What to do :: Using the data beneath this instruction, retype only the lines from the one that contains "RbAlSbH [R3m], (11-20)" down to the one that contains "TbC3O6H3 [R3m] by", both included, exactly as they appear.

(Collected data)

ZrMo3N4 (P-3m1); PET-OMAD-S (machine-learned potential) (remark: without LO-TO splitting); highest zone-center phonon frequency: 964 cm⁻¹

LaHg2, (11-20) film, about 8 Å thick, with Ga for the outermost Hg by LDA => vacuum work function 4.03 eV
Pd5Sc4Ca, film, in (110) orientation,, about 9 Å thick (on the ordered crystal's own axes), with Sr for the outermost Ca by PBEsol => electronic density of states near the Fermi level (within about 0.2 eV) 0.624 states/eV per atom
TaPd14Cu [P4/mmm], neutral Cu-on-Pd antisite (site 5 of 5), 32-atom cell, from the pure elements by HSE06 (remark: doubtful: it includes the strain energy of another functional's geometry) => formation energy -0.14 eV
Na2CdSiSe4 [I-4], (100) surface, 10.0 Å film by HSEsol => ionization potential (IP) 6.09 eV
CuNi2TeS5 [Cm, no. 8] by HISS+SOC => electronic density of states near the Fermi level (within about 0.4 eV) 0.353 states/eV per atom
RbAlSbH [R3m], (11-20) surface, 4.4 Å film by r2SCAN+SOC => calculated bandgap 1.87 eV
Y2RhSn [P21/m], (010) surface, 7.7 Å film by TM => electronic density of states near the Fermi level (within about 0.2 eV) 0.707 states/eV per atom
TbC3O6H3 [R3m] by r2SCAN => electronic density of states near the Fermi level (within about 0.4 eV) 0.212 states/eV per atom, spin polarization around the Fermi energy -100 %, largest local magnetic moment (spin contribution) 5.831 μB [expt.: ordered moment = 8.86 μB (for Tb, 1.5 K, neutron powder diffraction in a 3 T field)]
ScZrTi2P2 [I4mm], B substituting for P (next to 4 Sc, 4 Ti and 1 Zr), 1 in 10 by r2SCAN => electronic density of states near the Fermi level (within about 0.4 eV) 0.766 states/eV per atom
NiCo2PdGe2 [P3m1, no. 156] by optB88-vdW => electronic density of states near the Fermi level (within about 0.4 eV) 0.786 states/eV per atom, spin polarization around the Fermi energy -0.54 %, largest local magnetic moment (spin contribution) 0.014 μB
MnHf3Sc3Te2 [P-62m, no. 189] by MACE-MPA-0 (machine-learned potential) => formation energy from the elements -0.57 eV/atom
WTi2C2 [R3m, no. 160] by rVV10 => electronic density of states near the Fermi level (within about 0.4 eV) 0.350 states/eV per atom
AuPd3Sb8 [R-3, no. 148], (0001) slab, 11.3 Å film by r2SCAN => electronic density of states near the Fermi level (within about 0.2 eV) 0.436 states/eV per atom
MoSi7C8 [P3m1, no. 156] by GFN1-xTB (tight binding) => electronic density of states near the Fermi level (within about 0.4 eV) 0.193 states/eV per atom, G_Hill 115.5 GPa, polycrystalline Young's modulus (Hill) 286.5 GPa, elastic stiffness coefficient c11 365.1 GPa, elastic stiffness coefficient c12 120.5 GPa, elastic stiffness coefficient c13 78.77 GPa
beta-gallium telluride, beryllium at the tellurium position (Be(Te)), 25% Be by rVV10 => electronic density of states near the Fermi level (within about 0.4 eV) 0.144 states/eV per atom
CaSb2S4 [P1, no. 1], neutral vacancy on the sulfur sublattice (V(S)) (site 5 of 8), 28-atom cell by GW (G0W0@PBEsol) => calculated widest gap in the density of states around EF 1.762 eV, calculated energy separation between the highest filled and lowest empty states 1.762 eV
DFT results

## slab of Si(110) whose top-layer atoms are each capped with one H, etch step (*Si)(*SiH)2SiH + NH3(g) → (*Si)(*SiH)SiH(NH2) + *SiH2 (NH3 breaking the Si-Si chain bond), 1.25 nm² surface cell
r2SCAN+rVV10 results
zero-point contribution to the activation barrier measured from the adsorbed reactant: -0.08 eV
ZPE correction to the transition-state energy relative to the separated reactants: -0.05 eV
ΔZPE_ads (before reaction): 0.03 eV
ZPE correction to the reaction energy (separated reactants → product): 0.00 eV

## β-Si3N4(0001) with a NH2 coverage of 6.0 nm⁻² and a NH coverage of 6.0 nm⁻², etch step (*N)2SiF2 + FNO(g) → (*N)SiF3 + *N(NO) (FNO breaking the Si-N back bond; once the site has reacted with 1 HF; the site also has a dative bond to *NH2), 1.50 nm² surface cell
r2SCAN+rVV10 results
zero-point energy contribution to the activation energy from the adsorbed state: 0.02 eV
zero-point energy correction to the transition-state energy, relative to the separated reactants: 0.05 eV
zero-point vibrational energy correction to the adsorption energy before reaction: 0.02 eV
zero-point energy correction to the reaction energy, from separated reactants to product: 0.09 eV

## SiO2(101) (α-cristobalite) with 4.9 F nm⁻², ligand transfer F* + SOCl2 → Cl* + SOFCl, which hands Cl to a top Si atom (originally bonded to 3 O and 1 F), 1.63 nm² surface cell
r2SCAN+rVV10 results
zero-point energy contribution to the activation energy from the adsorbed state: -0.03 eV
zero-point energy correction to the transition-state energy, relative to the separated reactants: -0.01 eV
zero-point vibrational energy correction to the adsorption energy before reaction: 0.01 eV
ZPE correction to the reaction energy (separated reactants → separated products): -0.01 eV

## otherwise H-passivated Si(001)-2×1 surface with rebonded SB steps, reaction AsH3(g) → AsH2* + H* (dissociative adsorption; AsH2 goes to the Si atom and H to the Ge atom) at two neighbouring rebonded atoms at a step's foot (bare Si and bare Ge), 4.73 nm² surface cell
r2SCAN+rVV10 results
ZPE contribution to the surface reaction barrier Ea, referenced to the adsorbed reactant: -0.06 eV
zero-point energy correction to the transition-state energy relative to the separated reactants: 0.01 eV
ΔE_ZPE of adsorption, prior to reaction: 0.07 eV
zero-point energy correction to the reaction energy from the separated reactants to the product: 0.05 eV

## short-circuited Mo(110)/Pca2_1-Hf0.5Zr0.5O2(001)/Mo(110) heterostructure, 8 cation planes thick, ordered alloy, bcc Mo strained to fit the film, single domain, polarization counted from cubic fluorite, with Si in place of all the outermost cations at its top interface, polarized toward the top interface, at the interface that the polarization points away from
r²SCAN+rVV10 results
remark: not checked against measurements; an interface reacted
2D density of Zr(film)···Mo(electrode) close contacts: 13.9 per nm²
smallest interatomic separation between film-side Zr and electrode-side Mo: 2.93 angstrom
mean contact distance d(Zr_film–Mo_electrode): 3.39 angstrom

DFT results

Within RPBE, SnSi2Ge3 (Cm) (Cm order with 44% unlike pairs) is found to have a theoretical bandgap of 0.00 eV. InAlN2 (P3m1, #156) (P = 3 GPa) was studied in PET-OMat-S (machine-learned potential), where its minimum optical phonon frequency ω_min at the Γ point (imaginary modes negative) equals 146.2 cm^-1. Within DFT (PBEsol), Ti2Ga2SnGe (P4mm, #99) (under uniaxial strain of +1% in the [110] direction, other dimensions fixed) is found to have a theoretical bandgap of 0.00 eV. Within DFT (PBE), α-plumbous fluoride (Pnma, #62) is found to have an atomic volume of 17.0 Å³ per atom. Experiment gives PbF2 (Pnma) a volume of 16.01 Å³/atom (diffraction). Within DFT (PBE), HfNbC2 (P4/mmm, #123) is found to have a density of states N(E) averaged over approximately EF ± 0.4 eV of 0.302 states/eV per atom. CoNiSi2 (Pmn21, #31) was studied in DFT (PBEsol), where its lattice constant a equals 3.139 Å, its b equals 5.165 Å, its lattice parameter c equals 5.718 Å, its ρ_calc equals 6.226 g cm⁻³, its avg. NN distance rNN equals 2.255 Å and its distance from silicon to the closest atom in its first coordination shell equals 2.241 Å. Within RPBE, Na3AgS2 (Ibam, #72) (ε_biax = +0.5% in the (001) plane) is found to have a me* of 0.38 m_0. Within DFT (PBEsol), Mg2ScTa (Pmm2) (+2.4% biaxial strain in the (001) plane) is found to have a theoretical bandgap of 0.00 eV. Zr3Al3C5 (P63/mmc, #194) (ε_biax = -3.6% in the (11-20) plane) was studied in DFT (PBEsol), where its lattice constant a equals 3.263 Å, its lattice parameter c equals 26.48 Å, its ρ_calc equals 5.486 g cm⁻³, its avg. NN distance rNN equals 2.084 Å, its distance from carbon to the closest atom in its first coordination shell equals 1.910 Å and its maximum distance from C to its first-shell neighbors equals 2.345 Å. Experiment gives unstrained Zr3Al3C5 (P63/mmc) a = 3.347, c = 27.642 Å (powder, X-ray diffraction) and a density of 5.02 g/cm³ (ceramic). murashkoite (iron(III) phosphide) was studied in DFT (PBEsol), where its atomic volume equals 11.0 Å³ per atom. Experimentally, FeP (Pnma) has a volume of 11.80 Å³/atom (diffraction). AgBiO2 (C2/c, #15) was studied in DFT (PBE), where its minimum optical phonon frequency ω_min at the Γ point (imaginary modes negative) equals 25.96 cm^-1. ZrSi3O8 (P-4m2, #115) (ε_biax = +3% in the (001) plane) was studied in DFT (PBEsol), where its lattice constant a equals 5.641 Å, its lattice parameter c equals 7.666 Å, its ρ_calc equals 2.066 g cm⁻³, its avg. NN distance rNN equals 1.654 Å, its distance from oxygen to the closest atom in its first coordination shell equals 1.619 Å and its maximum distance from O to its first-shell neighbors equals 1.641 Å.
First-principles data

Task: estimate the DFT-LDA result for GaAl4P2N3 (space group C2, no. 5) (remark: doubtful: it includes the strain energy of another functional's geometry).
Answer: energy of mixing from GaAl4P5 and GaAl4N5 in the I-4 structure 160.1 meV/atom

Task: estimate the DFT-LDA result for GaAl4PN4 (space group P1) (remark: doubtful: it includes the strain energy of another functional's geometry).
Answer: energy of mixing from GaAl4P5 and GaAl4N5 in the I-4 structure 131.5 meV/atom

Final answer ::
RbAlSbH [R3m], (11-20) surface, 4.4 Å film by r2SCAN+SOC => calculated bandgap 1.87 eV
Y2RhSn [P21/m], (010) surface, 7.7 Å film by TM => electronic density of states near the Fermi level (within about 0.2 eV) 0.707 states/eV per atom
TbC3O6H3 [R3m] by r2SCAN => electronic density of states near the Fermi level (within about 0.4 eV) 0.212 states/eV per atom, spin polarization around the Fermi energy -100 %, largest local magnetic moment (spin contribution) 5.831 μB [expt.: ordered moment = 8.86 μB (for Tb, 1.5 K, neutron powder diffraction in a 3 T field)]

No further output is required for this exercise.